Hi Paul,
Can you provide a simple concrete, example that illustrates your concern?
I suspect that you're seeing the difference between how the numerator and denominator are entered into freqz and how they are evaluated inside of freqz.
The b,a inputs to freqz are defined in ascending powers of z^-1. So, for a filter like
H(z) = (1 + 2*z^1 + 3*z^-2) / (1 + 5*z^-1)
we'd call freqz with
freqz([1 2 3],[1 5])
Inside of freqz, for an IIR filter, the numerator and denominator polynomials are evaluated as a function of frequency in one of two ways: using polyval or fft.

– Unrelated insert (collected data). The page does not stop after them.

Computed values

crystal; symmetry; functional; shear elastic modulus [GPa]; Young's modulus [GPa]
CsPt₅Ga₈; P4/mmm; r²SCAN; 14; 39
AlHf2TaO8; P2; r²SCAN; 81; 212
TiRh₃Ga₂; Cmmm; GGA-PBEsol; 81; 216
Pb3CuRu4O14; R-3m; r²SCAN; 94; 235
MgHfAs2; P-3m1; r²SCAN; 56; 137
Ba₂₄Co₇O₃₆(NO₄); P4̄m2; r2SCAN+U; 34; 88
Rh3Al2S; I4/mmm; r²SCAN; 40; 100
Ce₂Y₂FeCo₃Si₄; Cmm2; r²SCAN; 49; 121
Ag₂CrO₄; Fddd; r²SCAN; 12; 33
Ga₂Nb₅O₁₀; Amm2; r²SCAN; 43; 110
Li2MnFeO4; Imma; r2SCAN+U; 77; 193
Cr₂B₉P₁₃; P3m1; r²SCAN; 144; 329
ThCu; Cmcm; r²SCAN; 22; 60
Ti₃C; R3̄m; GGA-PBEsol; 76; 192
Pt₂Cu; P3̄m1; r2SCAN+D4; 79; 213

polyval evaluates polynomials in descending powers of z. So if we multiply the numerator and denominator of H(z) by z^2, we get
H(z) = (z^2 + 2*z + 3) /(z^2 + 5*z)
and the Matlab polynomial representation of the denominator requires padding with one zero: [1 5 0]. The zero padding is needed to get the correct result using polyval, and is not adding an extra pole (the poles of H(z) are at z = 0 and z = -5 regardless).

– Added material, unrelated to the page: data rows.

First-principles data

alpha-copper(I) thiocyanate; LDA; formation energy 0.1 eV per atom
thallium cadmium sulfate (space group P2<sub>1</sub>3); PBEsol; formation energy -1.4 eV per atom
Pr2Te4O11 (space group C2/c); SCAN; formation energy -2.0 eV per atom
lithium perchlorate (space group Pnma); PBE; formation energy -0.5 eV per atom; vs expt.: formation enthalpy = -380.7 kJ/mol (298 K)
osmium dioxide (space group P4<sub>2</sub>/mnm); PET-OMat (a learned potential that was trained on PBE), at its own relaxed structure and not DFT's; formation energy -0.9 eV per atom; vs expt.: formation enthalpy = -294.55 kJ/mol (298 K)
tetragonal thallium monoselenide; PBE+D3; formation energy -0.3 eV per atom; vs expt.: formation enthalpy = -14.57 kcal/mol, or -0.3159 eV/atom (298 K)
chalcopyrite ZnGeAs2 (space group I-42d); r2SCAN+D3; formation energy -0.2 eV per atom; vs expt.: formation enthalpy = -73.2 kJ/mol
ScNi (space group Pm-3m); LAK; formation energy -0.4 eV per atom; vs expt.: formation enthalpy = -0.463 eV per atom (give or take 0.024, by direct synthesis calorimetry)
tetragonal PbTiO3 (space group P4mm); vdW-DF-cx; formation energy -2.4 eV per atom; vs expt.: formation enthalpy = -1195 kJ/mol (298 K)
Magnéli phase V<sub>5</sub>O<sub>9</sub> (space group P-1); optB88-vdW; formation energy -2.6 eV per atom; vs expt.: formation enthalpy = -3393 kJ/mol, or -2.512 eV/atom (powder, 298.15 K, combustion calorimetry)
rutile zinc fluoride (space group P4<sub>2</sub>/mnm); vdW-DF-cx; formation energy -2.3 eV per atom; vs expt.: formation enthalpy = -764.4 kJ/mol (298 K, fluorine bomb calorimetry)
NaCrSi2O6 (space group C2/c); r2SCAN; formation energy -2.8 eV per atom
Co2TiGa (space group Fm-3m); vdW-DF2; formation energy -0.4 eV per atom; vs expt.: formation enthalpy = -216.8 kJ/mol (powder, 298 K, high-temperature direct synthesis calorimetry)
L12 trinickel aluminide; r2SCAN+D4; formation energy -0.4 eV per atom; vs expt.: formation enthalpy = -160 kJ/mol (give or take 0.017, at room temperature, by solution calorimetry)
Na<sub>2</sub>In<sub>2</sub>GeSe<sub>6</sub> (space group Cc); PBE; formation energy -0.7 eV per atom
CsTmCdTe3 (space group Cmcm); revPBE+D3; formation energy -1.0 eV per atom
β-yttrium fluoride; rev-vdW-DF2; formation energy -4.3 eV per atom; vs expt.: formation enthalpy = -1718.8 kJ/mol, or -4.4535 eV/atom (298 K)
FeOCl (space group Pmmn); r2SCAN+U+rVV10; formation energy -1.4 eV per atom; vs expt.: formation enthalpy = -411 kJ/mol, or -1.42 eV/atom (powder, 298.15 K, HCl solution calorimetry)
spinel ZnCr<sub>2</sub>Se<sub>4</sub>; MS2; formation energy -0.8 eV per atom
green phase Er211; revPBE; formation energy -2.6 eV per atom
sodium lutetium sulfide (space group R-3m); PBE+D3; formation energy -1.9 eV per atom
MgCu2-type ZrV<sub>2</sub>; BLYP; formation energy 0.0 eV per atom
alpha-VIr; BLYP; formation energy -0.6 eV per atom
monoclinic cesium dihydrogen phosphate (space group P2<sub>1</sub>/m); B3LYP; formation energy -1.9 eV per atom; vs expt.: formation enthalpy = -374 kcal/mol (298 K)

If using fft, padding the denominator with one zero doesn't affect its fft.
A 20th order FIR filter does have 20 repeated poles at the origin, which you'll see by converting the FIR filter H(z) written in terms of z^-1 to a rational function of z, from which the zero and poles of H(z) are defined. I don't think freqz does any zero padding of b in the FIR case because the numerator coefficients are the same when H(z) is written in terms of z^-1 or z, but it does have to account for the fact that the b is defined in ascending powers of z^-1 when computing the frequency response.